Bucks and books
Houghton Mifflin, the local division of HM Riverdeep, the Dublin-based educational software publisher, is selling its college division to Cengage Learning, the made-up, non-word new name for Thomson Learning, which used to be part of Canada-based Thomson Corp., but now is privately held. The price is said to be $750 million. Houghton says the reason for the deal is to concentrate on its core businesses of elementary/high school and trade/reference. The other reason, presumably, is to pay down the $3.4 billion debt Riverdeep incurred last year to buy Houghton from equity firms Thomas Lee Partners, Bain Capital, and Blackstone Group, and the $4 billion more it is about to pay Britain's Reed Elsevier PLC for Harcourt Education.

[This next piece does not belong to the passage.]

At the ML-r2SCAN+rVV10 level, double-layer CdC4N2H4I2 (remark: this method failed a lab check) shows a work of adhesion (Wad) of 0.25 J/m^2.
According to ML-HSE06, BiCs3Fr2S4 in C2/m, No. 12 has an estimated bandgap energy of 2.8 eV.
According to ML-r²SCAN, amorphous Si0.58W0.42O1.642N0.519 (remark: a learned potential made the glass) has a static relative permittivity of 8.
According to ML-r²SCAN, RuS7Sc3 in R-3m, No. 166 has a hole eff. mass of 1.1 m0.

If you're confused about all those nationalities, welcome to publishing in America. To make it even more confusing, HM Riverdeep announced last week that it is moving its headquarters to the Cayman Islands to enjoy "less onerous" rules than in Ireland on how profit is defined. The Caymans weather is nicer than Dublin's, too.

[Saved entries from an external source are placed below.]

Q: What does ML-r2SCAN meta-GGA give for La3Ni3Ga in Cmcm, #63?
A: The longitudinal sound speed is 3.34 km/s.

Q: What does ML-r2SCAN meta-GGA give for AgPd4Al in Cmmm, #65?
A: The longitudinal sound speed is 4.65 km/s.

Q: What does ML-r2SCAN meta-GGA give for AgZn3Al3 in P63/m?
A: The longitudinal sound speed is 4.46 km/s.

Q: What does ML-r2SCAN meta-GGA give for LaZn5In2Cu9 in Cmcm, #63?
A: The longitudinal sound speed is 4.42 km/s.

Task: estimate the ML-r2SCAN meta-GGA result for Sc2Ni4GeP3 in P4mm, #99.
Answer: longitudinal sound speed 6.55 km/s

Task: estimate the ML-r2SCAN meta-GGA result for La3RuPd2 in P4/mmm, #123.
Answer: longitudinal sound speed 3.49 km/s

Q: What does ML-r2SCAN meta-GGA give for Zr2Pd4BeAl in P-3m1, #164?
A: The longitudinal sound speed is 5.23 km/s.

Task: estimate the ML-r2SCAN meta-GGA result for Ca2V3Ge2 in C2/m, #12.
Answer: longitudinal sound speed 5.14 km/s

Q: What does ML-r2SCAN meta-GGA give for CaAgBa4Al2 in R-3m, #166?
A: The longitudinal sound speed is 2.90 km/s.

Task: estimate the ML-r2SCAN meta-GGA result for Mn2Al6MoPt3Rh6 in F222, #22.
Answer: longitudinal sound speed 5.54 km/s

Task: estimate the ML-r2SCAN meta-GGA result for Zr3SnB in Cmcm.
Answer: longitudinal sound speed 5.77 km/s

Task: estimate the ML-r2SCAN meta-GGA result for Sc6MnIn2CoNi3 in P-62m, #189.
Answer: longitudinal sound speed 5.06 km/s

College publishing has been a less promising branch of educational publishing, compared with public-schoolbook publishing, than it used to be for several reasons. College is more labor (read: cost) intensive. In school publishing, Houghton might market a math book to a whole state -- Texas, for example -- and if it lands the "adoption," might reap a 50,000-book sale -- with no bookstore-middlemen. In college, books are marketed to individual professors in hundreds of colleges. That takes many calls and visits by many sales reps, with perhaps a few dozen buys per professor, and bookstores getting their cut. Also, with all sorts of self-publishing technologies, professors today can produce a lot of their own teaching materials. Finally, the college business has taken a public and political beating over what many perceive to be inflated prices. Even as development costs go up, it's hard to raise prices in today's climate.